▶ [YOUR OBJECTIVE]: Your task is to quote the records from their first line through the line containing "distance ⟨dNN⟩ 2.893 Å |", with nothing added or left out.

▶ [EXTRACTED RECORDS]:
Calculated properties

| Formula | Space group | Case | lab value | Functional | Result |
|---|---|---|---|---|---|
| Y₂Se₂Te | Immm | - | - | r²SCAN | cell length a 4.247 Å; lattice constant b 5.645 Å; unit-cell edge length c 13.45 Å; crystallographic density Dx 4.773 g/cm^3; average nearest-neighbor distance ⟨dNN⟩ 2.893 Å |
| NiB | Cmcm | - | a = 2.925, b = 7.396, c = 2.966 Å (diffraction, on the paper's own axes), density 7.13 g/cm³ (CrB type) | r²SCAN | cell length a 2.916 Å; lattice constant b 7.309 Å; unit-cell edge length c 2.966 Å; crystallographic density Dx 7.304 g/cm^3; average nearest-neighbor distance ⟨dNN⟩ 1.935 Å |
| SnC | P4₂/mnm | -0.5% strain applied along the [001] axis | - | r²SCAN | cell length a 6.156 Å; unit-cell edge length c 3.548 Å; crystallographic density Dx 6.458 g/cm^3; average nearest-neighbor distance ⟨dNN⟩ 2.154 Å; shortest C–X distance (X in the first shell) 2.154 Å; maximum first-shell bond length around carbon 2.214 Å |
| BiMgRb | P4/nmm | - | - | HSE06 | cell length a 4.972 Å; unit-cell edge length c 8.756 Å; crystallographic density Dx 4.890 g/cm^3; average nearest-neighbor distance ⟨dNN⟩ 3.260 Å; average distance from Rb to its 9 nearest neighbors 3.869 Å |
| Mg4LaY | F-43m | - | - | r²SCAN | cell length a 8.670 Å; crystallographic density Dx 3.313 g/cm^3; average nearest-neighbor distance ⟨dNN⟩ 3.236 Å |
| ZnCdMg₄O₆ | C2/m | - | - | HSE06 | cell length a 15.88 Å; lattice constant b 3.038 Å; unit-cell edge length c 5.281 Å; crystallographic density Dx 5.125 g/cm^3; average nearest-neighbor distance ⟨dNN⟩ 2.111 Å; angle β between the conventional lattice vectors a and c 109.3 ° |
| CaIn3 | Pm-3m | - | - | PBEsol | cell length a 4.636 Å; crystallographic density Dx 6.409 g/cm^3; average nearest-neighbor distance ⟨dNN⟩ 3.278 Å |
| Ti3Pt | Pm-3n | -1% biaxial strain in the (111) plane | unstrained Ti3Pt (A15, Pm-3n): a = 5.034 Å | r²SCAN | cell length a 5.008 Å; crystallographic density Dx 8.960 g/cm^3; average nearest-neighbor distance ⟨dNN⟩ 2.572 Å; shortest Pt–X distance (X in the first shell) 2.778 Å; maximum first-shell bond length around platinum 2.821 Å; perpendicular strain ε⊥ along the (111) normal 1.113 % |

▶ [SOLUTION TO THIS TASK]:
Calculated properties

| Formula | Space group | Case | lab value | Functional | Result |
|---|---|---|---|---|---|
| Y₂Se₂Te | Immm | - | - | r²SCAN | cell length a 4.247 Å; lattice constant b 5.645 Å; unit-cell edge length c 13.45 Å; crystallographic density Dx 4.773 g/cm^3; average nearest-neighbor distance ⟨dNN⟩ 2.893 Å |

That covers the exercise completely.